Let me get this out of the way first: I wear my soap fandom proudly. Over the last twenty years, I've taken a lot of grief from friends--and others--for choosing to invest my tube time in serials, rather than more popular, "manly" programming like The Sopranos, Mad Men, The Wire, 24, Prison Break, etc. (for the record, I have watched a combined zero episodes of those shows in my life, and other than James Gandolfini and Kiefer Sutherland, couldn't name or identify a single star).


As for the question of how a guy could watch a soap and still call himself a guy, let it be known that the person who got me into my first soap, One Life To Live, was my uncle William. He was not weak, effiminate, gay, or any of the stereotypes associated with male soap fans—just the opposite. He'd served in the Army, was quite masculine, and he regularly dated beautiful women until the day he died.

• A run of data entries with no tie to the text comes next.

| Formula | Space group | Method | Result |
|---|---|---|---|
| BaIr4B4 | No. 86 | r2SCAN meta-GGA | Ba 5p PDOS per atom integrated over occupied states 5.9; mean energy of the filled barium 5p states measured from the Fermi level -12.81 eV; Ir 5d PDOS per atom integrated over occupied states 7.9; mean energy of the filled iridium 5d states measured from the Fermi level -3.86 eV; B 2p PDOS per atom integrated over occupied states 2.5; mean energy of the filled boron 2p states measured from the Fermi level -5.08 eV |
| Ca2MnTiO6 | No. 14 | r2SCAN+U | Mn 3d PDOS per atom integrated over occupied states 4.8; mean energy of the filled manganese 3d states measured from the valence band edge -3.68 eV; Ti 3d PDOS per atom integrated over occupied states 2.0; mean energy of the filled titanium 3d states measured from the valence band edge -3.07 eV; O 2p PDOS per atom integrated over occupied states 5.1; mean energy of the filled oxygen 2p states measured from the valence band edge -2.06 eV |
| HfZrZn2Ga | Amm2 | r2SCAN meta-GGA | Ga 4s PDOS per atom integrated over occupied states 1.2; mean energy of the filled gallium 4s states measured from the Fermi level -6.72 eV; Ga 4p PDOS per atom integrated over occupied states 2.6; mean energy of the filled gallium 4p states measured from the Fermi level -2.71 eV |
| ordered Sr0.2Ca0.8Sn3 | No. 123 | r2SCAN meta-GGA | Sn 5s PDOS per atom integrated over occupied states 1.7; mean energy of the filled tin 5s states measured from the Fermi level -6.88 eV; Sn 5p PDOS per atom integrated over occupied states 2.7; mean energy of the filled tin 5p states measured from the Fermi level -2.80 eV |
| LaPd2Al2 | No. 129 | r2SCAN meta-GGA | La 5d PDOS per atom integrated over occupied states 2.1; mean energy of the filled lanthanum 5d states measured from the Fermi level -2.32 eV; La 4f PDOS per atom integrated over occupied states 0.1; mean energy of the filled lanthanum 4f states measured from the Fermi level -1.94 eV; Pd 4d PDOS per atom integrated over occupied states 9.3; mean energy of the filled palladium 4d states measured from the Fermi level -3.64 eV |
| La2RuAgZn | No. 11 | r2SCAN meta-GGA | Ag 4d PDOS per atom integrated over occupied states 9.8; mean energy of the filled silver 4d states measured from the Fermi level -5.12 eV; Zn 3d PDOS per atom integrated over occupied states 10; mean energy of the filled zinc 3d states measured from the Fermi level -7.27 eV |
| CmTeF | No. 129 | r2SCAN meta-GGA | Cm 6d electron count per atom (filled states) 1.6; center of gravity of occupied Cm 6d states relative to the valence band edge Ev -4.00 eV; Cm 5f electron count per atom (filled states) 7.1; center of gravity of occupied Cm 5f states relative to the valence band edge Ev -3.58 eV; Te 5s PDOS per atom integrated over occupied states 1.7; mean energy of the filled tellurium 5s states measured from the valence band edge -10.59 eV |
| Ni3P | Cmcm | r2SCAN meta-GGA | Ni 3d PDOS per atom integrated over occupied states 8.9; mean energy of the filled nickel 3d states measured from the Fermi level -2.22 eV; P 3p PDOS per atom integrated over occupied states 3.8; mean energy of the filled phosphorus 3p states measured from the Fermi level -6.17 eV |
| La2Ag3AuGa4 | P-4m2 | r2SCAN meta-GGA | La 5d PDOS per atom integrated over occupied states 2.1; mean energy of the filled lanthanum 5d states measured from the Fermi level -2.14 eV; La 4f PDOS per atom integrated over occupied states 0.1; mean energy of the filled lanthanum 4f states measured from the Fermi level -1.66 eV; Ag 4d PDOS per atom integrated over occupied states 9.7; mean energy of the filled silver 4d states measured from the Fermi level -5.35 eV |
| Fe3Co4Ge2 | No. 164 | r2SCAN meta-GGA | Ge 4p PDOS per atom integrated over occupied states 3.4; mean energy of the filled germanium 4p states measured from the Fermi level -4.96 eV |
| AgB2S4O16 | No. 2 | r2SCAN meta-GGA | Ag 4d PDOS per atom integrated over occupied states 9.4; mean energy of the filled silver 4d states measured from the valence band edge -2.28 eV; B 2p PDOS per atom integrated over occupied states 1.1; mean energy of the filled boron 2p states measured from the valence band edge -8.07 eV; S 3p PDOS per atom integrated over occupied states 1.3; mean energy of the filled sulfur 3p states measured from the valence band edge -6.76 eV |
| CaMgGe2O6 | C2/c | r2SCAN meta-GGA | Ge 4s PDOS per atom integrated over occupied states 0.5; mean energy of the filled germanium 4s states measured from the valence band edge -7.26 eV; Ge 4p PDOS per atom integrated over occupied states 1.0; mean energy of the filled germanium 4p states measured from the valence band edge -4.11 eV; O 2p PDOS per atom integrated over occupied states 5.2; mean energy of the filled oxygen 2p states measured from the valence band edge -2.41 eV |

Knowing a man like William (and later on a man like my good friend Cav) endorsed a "story" was all the validation I needed then and now.


I tell you this: the storyline that hooked William, and later myself, to OLTL would have gripped any and all of you reading this note. The story of Margaret "Marty" Saybrooke's gang rape at the hands of three frat brothers, and the subsequent trial and fallout was simply fictional entertainment at its' best.


(No, I'm not saying rape itself is entertaining and you know it, SO DON'T GO THERE.)


Every element of this story, from the camera angles to the music to the relationships between the characters to the social cues and lessons expressed both openly and subliminally was masterfully told. Could a human being be as truly evil as Todd Manning, the rape mastermind? Did Marty—known as "Marty The Party" for her wild, drunken, promiscuous lifestyle—bring the attack on herself? Does a lawyer have an obligation to continue defending her lying client upon being hit with proof he is guilty?


Again, it was gripping TV, and save for a 2006 excursion when the writing stunk so badly I honestly could smell it through the screen, I never tuned out. My ex-roommate in Stockton can vouch for that—our DVR contents were 90% OLTL, much to his dismay.


And now it's gone, cancelled on January 13th of this year in favor of cheaper, unscripted TV. 44 years of Llanview, PA gone, just like that. The place I went to escape for more than half my life suddenly didn't exist anymore. While I'm not despondent to the point of suicide like those two John Lennon fans, it does feel like a part of me is gone too. Like a good, loyal friend has died. (Yes, two Lennon fans killed themselves in despair over his murder, but I am not here to talk about the past.)